One month into 2021 and everything already feels so different. It was like I was playing that childhood game where you try to hold your breath while driving through a tunnel. It is dark and you can see the light in the distance but your lungs start to burn and you don’t know if you will make it.
Then…exhale.
I’ve been on this meandering journey of seeing Jesus in the conversation and connections. Now things are speeding up. I am letting go of comfort all over again and embracing the way I was meant to live. For awhile I was drowning in anxiety, in motherhood, in distractions. Now I am finding truth and purpose in The Word. Now I can see again.
I still don’t know a lot of things, and that’s ok. I don’t know the quality of the world my children will grow up in, but I know they will be strong. I want to protect them and give them everything at once. I want them to be so much braver than I could ever be, to risk more for the Kingdom of God.
Risk it all for the Kingdom of God. On the other side of simply surviving, that is stirring, again. It started 12 years ago, maybe 18 if I am being honest, maybe even further back, 30 years ago when I was 5 and knew I was going to be a writer and change the world with my words. That was a heavy weight to bear, before I realized that The One who created me carried it for me. I shouldered other burdens too, ones that made me afraid of people and the darkness, that nearly silenced my voice figuratively and literally.
I feel that scared girl in me once in awhile still when I look at my 6-year-old daughter and I see all her boldness and beauty, that fierce spirit I wish I had when I was young. Despite all I have overcome, sometimes I still believe the lie that I don’t know how to be a good mom. I don’t know how to explain the world is so beautiful and so broken, with all of the morning bird songs and the cracks in our own voices from trauma and lies. I want so much more for her then I had. I want so much more for my boys too.
Motherhood feels like a great experiment most days. There are no how-to manuals, well, there are, but the manmade ones are mostly bullshit. No one can prepare you for all the heartache and longing and loathing and heart-outside-your chest love. The fierce fight that rises in you. The only thing you can do is walk in love and follow the Spirit.
I know maybe what Jesus is trying to teach me in this season is so simple.
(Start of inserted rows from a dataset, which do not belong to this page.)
Computed values

MnFe5Se6 [P-3m1, trigonal], ε_biax = -1.2% in the (0001) plane by LDA (remark: doubtful) → energy relative to the unstrained cell 2.977 meV/atom
Sr2PtTeO6 [I4/m], +1.5% biaxial strain in the (100) plane, other dimensions held by SevenNet-l3i5 (machine-learned potential) → energy relative to the unstrained cell 6.035 meV/atom, mean in-plane stress, positive in tension 4.020 GPa
Ba2FeNbO6 [P4/mmm, tetragonal], ε_biax = -1.5% in the (001) plane by CHGNet 0.3.0 (machine-learned potential) → energy relative to the unstrained cell 5.223 meV/atom, mean in-plane stress, positive in tension -4.131 GPa
α-quartz GeO2 [P3221], +1.2% biaxial strain in the (0001) plane by rigid-ion Morse (force field) → energy relative to the unstrained cell 0.518 meV/atom, mean in-plane stress, positive in tension 0.413 GPa
Cd2STe [P3m1, trigonal], ε_biax = +1% in the (0001) plane by LDA → energy relative to the unstrained cell 1.509 meV/atom, mean in-plane stress, positive in tension 0.830 GPa
WMo3S6Te2 [Imm2], -1.5% biaxial strain in the (010) plane by r²SCAN+D3(BJ) → energy relative to the unstrained cell 7.375 meV/atom, mean in-plane stress, positive in tension -3.882 GPa
SnSi4C5 [I-4m2, tetragonal], ε_biax = -3% in the (100) plane by PET-OMAD-S (machine-learned potential) → energy relative to the unstrained cell 31.48 meV/atom, mean in-plane stress, positive in tension -15.24 GPa
SnSiO4 [Pmn2_1, orthorhombic], ε_biax = +0.75% in the (100) plane by LDA → energy relative to the unstrained cell 1.413 meV/atom, mean in-plane stress, positive in tension 3.003 GPa
Ca6MgTl [R-3m, rhombohedral], ε_biax = -1.5% in the (0001) plane by SevenNet-l3i5 (machine-learned potential) → energy relative to the unstrained cell 1.985 meV/atom, mean in-plane stress, positive in tension -0.609 GPa
Fe3Co2Pd5 [C2/m, monoclinic], ε_biax = +1.6% in the (100) plane by EAM (force field) → energy relative to the unstrained cell 6.238 meV/atom, mean in-plane stress, positive in tension 4.651 GPa
cooperite (PtS), ε_biax = -2% in the (001) plane by optB88-vdW → energy relative to the unstrained cell 6.742 meV/atom, mean in-plane stress, positive in tension -2.994 GPa
Al2O3 [R3m, rhombohedral], ε = +1.5% along [11-20], all other strain components zero by PBE (remark: doubtful) → energy relative to the unstrained cell 2.137 meV/atom
Ga6AlP2As5 [Cm, monoclinic], -0.5% uniaxial deformation along [100] by GFN1-xTB (tight binding) → energy relative to the unstrained cell 0.109 meV/atom, uniaxial stress, positive in tension -0.300 GPa
VSSe, sheet, under an in-plane biaxial strain of +1% by LDA (remark: doubtful) → energy relative to the unstrained cell 1.919 meV/atom, mean in-plane stress, positive in tension 0.964 N/m
CsKCl2 [R-3m, rhombohedral], ε_biax = +1% in the (0001) plane by SevenNet-0+D3(BJ) (machine-learned potential) → energy relative to the unstrained cell 0.487 meV/atom, mean in-plane stress, positive in tension 0.209 GPa
Ga5P4As [R3m, rhombohedral], -1.6% uniaxial deformation along [1-100] by SevenNet-l3i5 (machine-learned potential) → energy relative to the unstrained cell 1.696 meV/atom, uniaxial stress, positive in tension -1.583 GPa
HfZr2TiO8 [C222, orthorhombic], under biaxial strain of -3% in the (001) plane, other dimensions fixed by LDA → energy relative to the unstrained cell 33.14 meV/atom, mean in-plane stress, positive in tension -13.80 GPa
cubic BaTiO3, +0.5% uniaxial deformation along [110] by PBEsol → energy relative to the unstrained cell 0.228 meV/atom, uniaxial stress, positive in tension 1.454 GPa
Ti8Al4CN3 [P2/m, monoclinic], ε_biax = +2% in the (001) plane by PBE → energy relative to the unstrained cell 9.887 meV/atom, mean in-plane stress, positive in tension 5.742 GPa
Pb2HfTiO6 [Fm-3m, cubic], +1.2% uniaxial deformation along [110] by PBEsol → energy relative to the unstrained cell 0.508 meV/atom, uniaxial stress, positive in tension 1.521 GPa
MgZnSSe [P3m1, trigonal], ε_biax = +3% in the (0001) plane by PBEsol+U → energy relative to the unstrained cell 10.99 meV/atom, mean in-plane stress, positive in tension 2.784 GPa
TiTaAl6 [Cmmm, orthorhombic], under biaxial strain of +3% in the (001) plane, other dimensions fixed by EAM (force field) → energy relative to the unstrained cell 13.23 meV/atom, mean in-plane stress, positive in tension 3.116 GPa
Ti2GaAl [Pmm2, orthorhombic], +3% uniaxial deformation along [100] by PET-OMat-S (machine-learned potential) → energy relative to the unstrained cell 5.198 meV/atom, uniaxial stress, positive in tension 3.298 GPa
Ag2CuSn [P2_1/m, monoclinic], ε_biax = -2.4% in the (001) plane by PET-OMat-S (machine-learned potential) → energy relative to the unstrained cell 2.902 meV/atom, mean in-plane stress, positive in tension -0.914 GPa
ZnSiN2 [P3m1, trigonal], ε_biax = -1.2% in the (0001) plane by PBE → energy relative to the unstrained cell 3.882 meV/atom, mean in-plane stress, positive in tension -4.758 GPa
MgZnO2 [P-4m2, tetragonal], shear strain of +1.8% between the [100] and [001] directions by AM05 → energy relative to the unstrained cell 0.842 meV/atom, shear stress 1.264 GPa
SnGe [Cm, monoclinic], ε_biax = +0.5% in the (001) plane by PET-OMat-S (machine-learned potential) → energy relative to the unstrained cell 0.226 meV/atom, mean in-plane stress, positive in tension 0.305 GPa
Ruddlesden-Popper Sr3Fe2O6, ε_biax = -1.2% in the (110) plane by PET-OMat-S (machine-learned potential) → energy relative to the unstrained cell 3.199 meV/atom, mean in-plane stress, positive in tension -2.992 GPa
TaNbP2 [Imm2], -0.8% biaxial strain in the (001) plane by SevenNet-l3i5 (machine-learned potential) → energy relative to the unstrained cell 2.384 meV/atom, mean in-plane stress, positive in tension -2.969 GPa
HfSiC2 [P63mc], +0.8% biaxial strain in the (0001) plane by SevenNet-0 (machine-learned potential) → energy relative to the unstrained cell 1.406 meV/atom, mean in-plane stress, positive in tension 2.171 GPa
GaAl [R-3m, rhombohedral], ε_biax = +1.5% in the (10-10) plane by MACE-MPA-0 (machine-learned potential) → energy relative to the unstrained cell 1.854 meV/atom, mean in-plane stress, positive in tension 1.116 GPa
PdNiSi2 [P2_1/m, monoclinic], ε_biax = +2% in the (001) plane by MACE-MPA-0 (machine-learned potential) → energy relative to the unstrained cell 6.710 meV/atom, mean in-plane stress, positive in tension 3.855 GPa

That parenting really, life, can be simple no matter how freaking complex this world may get.
We all just need to know we are loved. (John 3:16)
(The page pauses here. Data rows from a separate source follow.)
Computed values

| Crystal | Symmetry | Functional | Remark | Result | experiment |
|---|---|---|---|---|---|
| CaSb2F12 | P-1 | r2SCAN+rVV10 | - | gap slope with pressure -2.0 meV/GPa; theoretical gap slope with log volume 0.04 eV; theoretical least direct gap slope with log volume 0.08 eV; hydrostatic bulk modulus 18.9 GPa | - |
| EuCl3 | P2_1/m | r2SCAN+rVV10 | - | gap slope with pressure 11.1 meV/GPa; theoretical gap slope with log volume -0.41 eV; theoretical least direct gap slope with log volume -0.87 eV; log moment slope with log volume 0.13; hydrostatic bulk modulus 37.0 GPa | - |
| Mg3Rb4H10 | Cmce | r2SCAN meta-GGA | - | gap slope with pressure 44.2 meV/GPa; theoretical gap slope with log volume -0.99 eV; theoretical least direct gap slope with log volume -1.18 eV; hydrostatic bulk modulus 22.3 GPa | - |
| ScAgBaTe3 | Cmcm | r2SCAN+rVV10 | - | gap slope with pressure -41.2 meV/GPa; theoretical gap slope with log volume 1.77 eV; theoretical least direct gap slope with log volume 1.16 eV; hydrostatic bulk modulus 42.9 GPa | - |
| Cu3PO4F3 | R3 | r2SCAN meta-GGA | - | gap slope with pressure 14.7 meV/GPa; theoretical gap slope with log volume -0.62 eV; theoretical least direct gap slope with log volume -1.20 eV; log moment slope with log volume -0.04; hydrostatic bulk modulus 42.3 GPa | - |
| Sn2ZnBeAs4 | I-4 | r2SCAN meta-GGA | - | gap slope with pressure 64.9 meV/GPa; theoretical gap slope with log volume -4.23 eV; theoretical least direct gap slope with log volume -4.23 eV; hydrostatic bulk modulus 65.2 GPa | - |
| Ba3AlAs3 | Cmce | r2SCAN+rVV10 | - | gap slope with pressure -38.9 meV/GPa; theoretical gap slope with log volume 1.61 eV; theoretical least direct gap slope with log volume 0.92 eV; hydrostatic bulk modulus 41.5 GPa | - |
| TiMnMg2N4 | P2/m | r2SCAN meta-GGA | - | gap slope with pressure -9.4 meV/GPa; theoretical gap slope with log volume 2.03 eV; theoretical least direct gap slope with log volume 2.03 eV; log moment slope with log volume 0.52; hydrostatic bulk modulus 215 GPa | - |
| WMoTe2Se2 | P-3m1 | r2SCAN+rVV10 | - | gap slope with pressure 32.7 meV/GPa; theoretical gap slope with log volume -1.20 eV; theoretical least direct gap slope with log volume -1.23 eV; hydrostatic bulk modulus 36.6 GPa | - |
| C12H8O2N4 | C2/m | r2SCAN+rVV10 | - | gap slope with pressure -91.8 meV/GPa; theoretical gap slope with log volume 1.36 eV; theoretical least direct gap slope with log volume 1.20 eV; hydrostatic bulk modulus 14.8 GPa | - |
| Ba3Rh2O9 | R-3c | r2SCAN meta-GGA | - | gap slope with pressure -13.8 meV/GPa; theoretical gap slope with log volume 1.08 eV; theoretical least direct gap slope with log volume 1.20 eV; log moment slope with log volume 0.36; hydrostatic bulk modulus 78.8 GPa | - |
| TbNaSe2 | R-3m | r2SCAN+rVV10 | 4f levels left out | gap slope with pressure -53.6 meV/GPa; theoretical gap slope with log volume 2.32 eV; theoretical least direct gap slope with log volume 1.33 eV; hydrostatic bulk modulus 43.3 GPa | - |
| La4O4Se3 | Amm2 | r2SCAN meta-GGA | - | gap slope with pressure -16.1 meV/GPa; theoretical gap slope with log volume 1.29 eV; hydrostatic bulk modulus 80.3 GPa | - |
| Co4Gd8Ba5O21 | I4/m | r2SCAN+U | - | gap slope with pressure -25.3 meV/GPa; theoretical gap slope with log volume 3.20 eV; theoretical least direct gap slope with log volume 3.20 eV; log moment slope with log volume 0.02; hydrostatic bulk modulus 127 GPa | - |
| AgBiF4 | P4/mmm | r2SCAN meta-GGA | - | gap slope with pressure -26.3 meV/GPa; theoretical gap slope with log volume 2.09 eV; theoretical least direct gap slope with log volume 1.84 eV; hydrostatic bulk modulus 79.4 GPa | - |
| CaSi2O5 | P-1 | r2SCAN meta-GGA | - | gap slope with pressure 64.2 meV/GPa; theoretical gap slope with log volume -7.59 eV; theoretical least direct gap slope with log volume -7.80 eV; hydrostatic bulk modulus 118 GPa | CaSi2O5 (titanite A2/a, C2/c): bulk modulus = 178.2 GPa (isothermal, A2/a phase stable above about 0.2 GPa, K' fixed at 4, high-pressure X-ray diffraction) |
| Ti6Bi7SrO24 | P1 | r2SCAN meta-GGA | - | gap slope with pressure -24.2 meV/GPa; theoretical gap slope with log volume 2.08 eV; theoretical least direct gap slope with log volume 0.27 eV; hydrostatic bulk modulus 86.0 GPa | - |
| C8H22I6N2 | P-1 | r2SCAN+rVV10 | - | gap slope with pressure -136 meV/GPa; theoretical gap slope with log volume 1.35 eV; theoretical least direct gap slope with log volume 1.37 eV; hydrostatic bulk modulus 9.9 GPa | - |
| RhGeF6 | P-1 | r2SCAN meta-GGA | - | gap slope with pressure -11.4 meV/GPa; theoretical gap slope with log volume 0.42 eV; theoretical least direct gap slope with log volume 0.75 eV; log moment slope with log volume 0.17; hydrostatic bulk modulus 36.5 GPa | - |
| SnS2O6F2 | P2_1/c | r2SCAN+rVV10 | - | gap slope with pressure 1.0 meV/GPa; theoretical gap slope with log volume -0.02 eV; theoretical least direct gap slope with log volume -0.88 eV; hydrostatic bulk modulus 19.8 GPa | - |
| CuAsF6 | P-31c | r2SCAN meta-GGA | - | gap slope with pressure -15.4 meV/GPa; theoretical gap slope with log volume 0.33 eV; theoretical least direct gap slope with log volume 0.33 eV; hydrostatic bulk modulus 21.7 GPa | - |
| C10H11NO2 | P-1 | r2SCAN+rVV10 | - | gap slope with pressure -135 meV/GPa; theoretical gap slope with log volume 1.91 eV; theoretical least direct gap slope with log volume 1.98 eV; hydrostatic bulk modulus 14.2 GPa | - |
| TiGd4O4Se4 | C2/m | r2SCAN meta-GGA | - | gap slope with pressure 10.8 meV/GPa; theoretical gap slope with log volume -0.83 eV; log moment slope with log volume 0.01; hydrostatic bulk modulus 77.2 GPa | - |
| NH4AgMoS4 | I-4 | r2SCAN+rVV10 | - | gap slope with pressure -5.4 meV/GPa; theoretical gap slope with log volume 0.11 eV; theoretical least direct gap slope with log volume 0.10 eV; hydrostatic bulk modulus 20.5 GPa | - |
| MnCa2GeO6 | P2_1/c | r2SCAN+U | - | gap slope with pressure 31.5 meV/GPa; theoretical gap slope with log volume -6.13 eV; theoretical least direct gap slope with log volume -6.06 eV; log moment slope with log volume 0.56; hydrostatic bulk modulus 194 GPa | - |
| Ca2CdP2 | Cmc21 | r2SCAN meta-GGA | - | gap slope with pressure -29.1 meV/GPa; theoretical gap slope with log volume 1.49 eV; hydrostatic bulk modulus 51.3 GPa | - |
| MoBaO4 | I4_1/amd | r2SCAN meta-GGA | - | gap slope with pressure -6.8 meV/GPa; theoretical gap slope with log volume 0.37 eV; theoretical least direct gap slope with log volume -0.19 eV; hydrostatic bulk modulus 55.1 GPa | MoBaO4 (scheelite, I41/a): bulk modulus = 56 GPa (high-pressure synchrotron powder X-ray diffraction) |
| Be3ZnSe4 | P-43m | r2SCAN meta-GGA | - | gap slope with pressure -24.8 meV/GPa; theoretical gap slope with log volume 1.88 eV; theoretical least direct gap slope with log volume 1.88 eV; hydrostatic bulk modulus 75.8 GPa | - |
| YAl3O6 | C2/c | r2SCAN meta-GGA | - | gap slope with pressure 41.7 meV/GPa; theoretical gap slope with log volume -7.09 eV; theoretical least direct gap slope with log volume -7.49 eV; hydrostatic bulk modulus 170 GPa | - |
| C11H9N3O4 | P21/m | r2SCAN+rVV10 | - | gap slope with pressure -53.6 meV/GPa; theoretical gap slope with log volume 0.92 eV; theoretical least direct gap slope with log volume 0.58 eV; hydrostatic bulk modulus 17.2 GPa | - |
| C4H9NO4S | Pc | r2SCAN+rVV10 | - | gap slope with pressure 22.6 meV/GPa; theoretical gap slope with log volume -0.35 eV; theoretical least direct gap slope with log volume 1.16 eV; hydrostatic bulk modulus 15.3 GPa | - |
| ruarsite (RuAsS) | P21/c | r2SCAN meta-GGA | - | gap slope with pressure 6.2 meV/GPa; theoretical gap slope with log volume -1.03 eV; theoretical least direct gap slope with log volume -1.83 eV; hydrostatic bulk modulus 165 GPa | - |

That we are capable of greatness. (John 14:12)
We all just need to know there is beauty in the world in spite of all the madness. (Ecc. 3:11)
We need to know that the hard days mean something, even if it is just one small step closer to knowing the heart of Jesus. (James 1:2-4)
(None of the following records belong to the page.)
hexagonal NbCu₂ (P6₃/mmc), neutral V_Cu center (site 1 of 2), 36-site supercell, μ_Cu at the Cu-rich limit by DFT-PBEsol => formation enthalpy 1.60 eV
Zr2TiGeO8 (P1), neutral O vacancy (site 4 of 4), 36-atom cell, from the pure elements by DFT-PBEsol => formation enthalpy 5.92 eV
rhombohedral RuCo₇Si₈ (R3), neutral V_Si center (site 4 of 4), relative to the pure elements, supercell of 32 atoms by OFR2 (remark: doubtful: it includes the strain energy of another functional's geometry) => formation enthalpy 2.41 eV
trigonal Rh₂Cu (P-3m1), neutral V_Cu center, 27-site supercell, μ_Rh at the Rh-rich limit by DFT-r2SCAN => formation enthalpy 1.70 eV
rhombohedral Ti₄C₃O (R-3m), neutral Nᵢ center, relative to the pure elements, supercell of 32 atoms by DFT-PBEsol => formation enthalpy 1.60 eV
CaRh2GeP (I4mm), neutral P-on-Ge antisite, 25-atom cell, from the pure elements by OFR2 (remark: doubtful: it includes the strain energy of another functional's geometry) => formation enthalpy -0.19 eV
CaPd2In7 (I4/mmm), neutral Ca-on-Pd antisite, 30-atom cell, from the pure elements by DFT-PBEsol => formation enthalpy 2.22 eV
monoclinic In₂GaAl₃P₆ (C2), neutral Al_In center (site 1 of 2), relative to the pure elements, supercell of 36 atoms by optB86b-vdW (remark: doubtful: it includes the strain energy of another functional's geometry) => formation enthalpy -0.98 eV
tetragonal Pd₈In₂Bi (P4/mmm), neutral Biᵢ center, relative to the pure elements, supercell of 33 atoms by N12 (remark: doubtful: it includes the strain energy of another functional's geometry) => formation enthalpy 0.54 eV
monoclinic BSF (P2₁/m), neutral V_B center, relative to the pure elements, supercell of 24 atoms by rVV10 => formation enthalpy 3.86 eV
tetragonal La₃ScSn₁₂ (P4/mmm), neutral V_Sn center (site 1 of 5), relative to the pure elements, supercell of 32 atoms by AM05 (remark: doubtful: it includes the strain energy of another functional's geometry) => formation enthalpy 1.21 eV
Zr3RhCu2Al3 (P31m), neutral Al vacancy, 27-atom cell, from the pure elements by DFT-HSE06 (remark: doubtful: it includes the strain energy of another functional's geometry) => formation enthalpy 3.06 eV
alpha-CTa₂ (P-3m1), neutral V_Ta center, 27-site supercell, μ_Ta at the Ta-rich limit by PET-OMAD-S (machine-learned potential) => formation enthalpy 4.66 eV
monoclinic ordered AlTa₀.₅Nb₀.₅O₄ (Cm), neutral V_O center (site 6 of 8), relative to the pure elements, supercell of 36 atoms by MACE-MPA-0 (machine-learned potential) => formation enthalpy 5.58 eV
tetragonal Hf₅TiC₆ (P4/mmm), neutral V_C center (site 3 of 4), relative to the pure elements, supercell of 48 atoms by PET-OMAD-S (machine-learned potential) => formation enthalpy 0.88 eV
rhombohedral RbYIn₂Cl₆ (R3), neutral Yᵢ center, relative to the pure elements, supercell of 30 atoms by MACE-MPA-0 (machine-learned potential) => formation enthalpy 0.20 eV
rhombohedral WPt₅ (R32), neutral W_Pt center (next to 9 Pt and 3 W), 24-site supercell, μ_Pt at the Pt-rich limit by DFT (LDA) (remark: doubtful: it includes the strain energy of another functional's geometry) => formation enthalpy 1.34 eV
rhombohedral ordered Ba₀.₅Sr₀.₅TlI₃ (R3), neutral Ba_Tl center (site 2 of 2), relative to the pure elements, supercell of 30 atoms by DFT-HSE06 => formation enthalpy -1.12 eV
rhombohedral Fe₃IrSi₄ (R3), neutral Fe_Ir center, relative to the pure elements, supercell of 32 atoms by DFT-HSE06 (remark: doubtful: it includes the strain energy of another functional's geometry) => formation enthalpy 1.56 eV
cubic BaCa₃Pd (Pm-3m), neutral V_Ba center, relative to the pure elements, supercell of 40 atoms by r2SCAN+SOC (remark: doubtful: it includes the strain energy of another functional's geometry) => formation enthalpy 0.98 eV
monoclinic ordered PbS₀.₄Se₀.₆ (C2/m), neutral V_Pb center (next to 3 S and 3 Se), relative to the pure elements, supercell of 30 atoms by PET-OMAD-S (machine-learned potential) => formation enthalpy 1.66 eV
rhombohedral Fe₃CuSb₁₂ (R-3), neutral V_Fe center, relative to the pure elements, supercell of 32 atoms by DFT-PBEsol => formation enthalpy 1.40 eV
tetragonal Pt₅CdP (P4/mmm), neutral Cd_P center, relative to the pure elements, supercell of 28 atoms by DFT-r2SCAN (remark: doubtful) => formation enthalpy 3.50 eV
Ti7CN6 (C2/m), neutral N vacancy (site 2 of 3), 42-atom cell, from the pure elements by optB86b-vdW (remark: doubtful: it includes the strain energy of another functional's geometry) => formation enthalpy 2.95 eV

We need to know that these momentary afflictions are creating an eternal weight of glory. (2 Cor. 4:17)
I have no idea what the world outside is going to look like tomorrow. It could be a utopia, or a desolate post-apocalyptical wasteland. It will probably be somewhere in the middle.
But no matter what, we know that this great adventure of life isn’t about never struggling. In fact, it is the opposite.
It is about finding joy in everything, because joy is real and it lives within us. (John 16:33)
Peace has a name. Jesus. (Eph. 2:14)
I don’t know what my government is doing or how corruption is going to keep running rampant, but I do know that I have nothing to fear and it is all because of Jesus. (1 John 4:18)
I know people need my words of faith and light right now in this dark time. (Hab. 2:2)
I know my children will shine like stars in the universe. (Phil. 2:15)
I am gonna teach them, as they teach me, the best thing you can possibly do with your life is love Jesus and risk it all for His Kingdom. (Matt. 6:33)

I see the light in the distance. It is beautiful and almost blinding. But I don’t even need to physically see. I am walking with Kingdom eyes now. I hold my children’s hands, grab my husband’s arm, and take a step forward. The adventure has just begun.
Thank you for sharing the depth of your insights …. that speak to our innermost being …. that is the Spirit flowing through your words. Thank you for sharing your gift with all of us.